(Assignment)
Using the email header on the i915 forcewake patch below, answer these questions.
1. What is the sender's email address?
2. Who is named in the "To" field alongside the two list addresses?
3. What date and time, including the UTC offset, does the "Date" field give?

(Text for analysis)
▼

All of lore.kernel.org
 help / color / mirror / Atom feed
From: Andi Shyti <andi.shyti@linux.intel.com>
To: intel-gfx@lists.freedesktop.org, dri-devel@lists.freedesktop.org,
	Matt Roper <matthew.d.roper@intel.com>
Cc: Andi Shyti <andi.shyti@kernel.org>,
	Mika Kuoppala <mika.kuoppala@linux.intel.com>,
	Stuart Summers <stuart.summers@intel.com>,
	Andrzej Hajda <andrzej.hajda@intel.com>,
	Andi Shyti <andi.shyti@linux.intel.com>
Subject: [PATCH v3 2/2] drm/i915: Check for unreliable MMIO during forcewake
Date: Mon, 27 Mar 2023 21:55:47 +0200	[thread overview]
Message-ID: <20230327195547.356584-3-andi.shyti@linux.intel.com> (raw)

▲

(Data shown)

▼

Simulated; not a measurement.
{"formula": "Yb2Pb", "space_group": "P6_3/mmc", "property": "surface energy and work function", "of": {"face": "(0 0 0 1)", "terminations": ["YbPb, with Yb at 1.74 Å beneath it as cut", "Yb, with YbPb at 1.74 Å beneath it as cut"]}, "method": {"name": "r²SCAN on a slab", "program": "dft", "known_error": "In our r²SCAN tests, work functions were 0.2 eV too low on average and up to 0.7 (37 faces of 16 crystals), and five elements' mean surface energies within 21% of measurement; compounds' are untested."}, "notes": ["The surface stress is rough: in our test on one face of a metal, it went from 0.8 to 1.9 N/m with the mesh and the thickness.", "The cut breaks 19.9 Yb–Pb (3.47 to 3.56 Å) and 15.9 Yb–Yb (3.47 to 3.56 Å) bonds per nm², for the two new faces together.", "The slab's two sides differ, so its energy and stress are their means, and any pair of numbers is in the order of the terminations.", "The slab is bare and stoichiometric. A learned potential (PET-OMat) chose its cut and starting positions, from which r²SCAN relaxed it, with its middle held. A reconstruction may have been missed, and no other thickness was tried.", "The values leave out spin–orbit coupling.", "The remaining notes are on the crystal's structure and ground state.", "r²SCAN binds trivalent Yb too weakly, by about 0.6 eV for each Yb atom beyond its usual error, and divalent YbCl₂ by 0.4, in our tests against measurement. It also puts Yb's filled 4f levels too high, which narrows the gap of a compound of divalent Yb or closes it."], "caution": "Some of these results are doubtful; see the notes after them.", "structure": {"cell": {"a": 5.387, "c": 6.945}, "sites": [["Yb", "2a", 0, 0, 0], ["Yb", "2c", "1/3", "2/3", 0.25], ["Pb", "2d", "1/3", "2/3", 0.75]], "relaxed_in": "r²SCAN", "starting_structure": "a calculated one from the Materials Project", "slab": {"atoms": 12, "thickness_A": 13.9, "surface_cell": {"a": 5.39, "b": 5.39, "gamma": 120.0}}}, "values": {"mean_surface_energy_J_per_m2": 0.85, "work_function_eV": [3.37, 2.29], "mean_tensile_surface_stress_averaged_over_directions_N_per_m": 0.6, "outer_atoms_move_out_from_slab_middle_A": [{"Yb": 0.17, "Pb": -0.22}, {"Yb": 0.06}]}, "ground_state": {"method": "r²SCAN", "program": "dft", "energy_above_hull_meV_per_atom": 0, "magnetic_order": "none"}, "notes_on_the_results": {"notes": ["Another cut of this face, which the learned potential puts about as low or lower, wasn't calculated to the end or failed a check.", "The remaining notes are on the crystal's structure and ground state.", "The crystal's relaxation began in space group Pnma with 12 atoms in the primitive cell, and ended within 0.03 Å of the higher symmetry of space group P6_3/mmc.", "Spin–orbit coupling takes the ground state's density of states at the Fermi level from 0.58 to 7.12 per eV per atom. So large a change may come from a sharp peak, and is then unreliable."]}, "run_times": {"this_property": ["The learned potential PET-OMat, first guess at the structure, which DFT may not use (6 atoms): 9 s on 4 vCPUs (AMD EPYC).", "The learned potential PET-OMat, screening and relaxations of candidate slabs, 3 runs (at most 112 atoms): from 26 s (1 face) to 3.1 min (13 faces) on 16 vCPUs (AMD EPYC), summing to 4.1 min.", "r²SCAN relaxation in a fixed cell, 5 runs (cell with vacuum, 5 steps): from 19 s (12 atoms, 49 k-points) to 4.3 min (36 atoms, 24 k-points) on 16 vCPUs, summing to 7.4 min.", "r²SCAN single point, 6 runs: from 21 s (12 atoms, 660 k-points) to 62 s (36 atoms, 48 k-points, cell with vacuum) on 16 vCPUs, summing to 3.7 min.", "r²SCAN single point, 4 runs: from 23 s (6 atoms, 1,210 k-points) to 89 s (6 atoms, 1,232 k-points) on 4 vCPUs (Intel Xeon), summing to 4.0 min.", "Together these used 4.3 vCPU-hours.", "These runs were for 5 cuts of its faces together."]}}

▲

(Response for this exercise)
1. andi.shyti@linux.intel.com
2. Matt Roper
3. Mon, 27 Mar 2023 21:55:47 +0200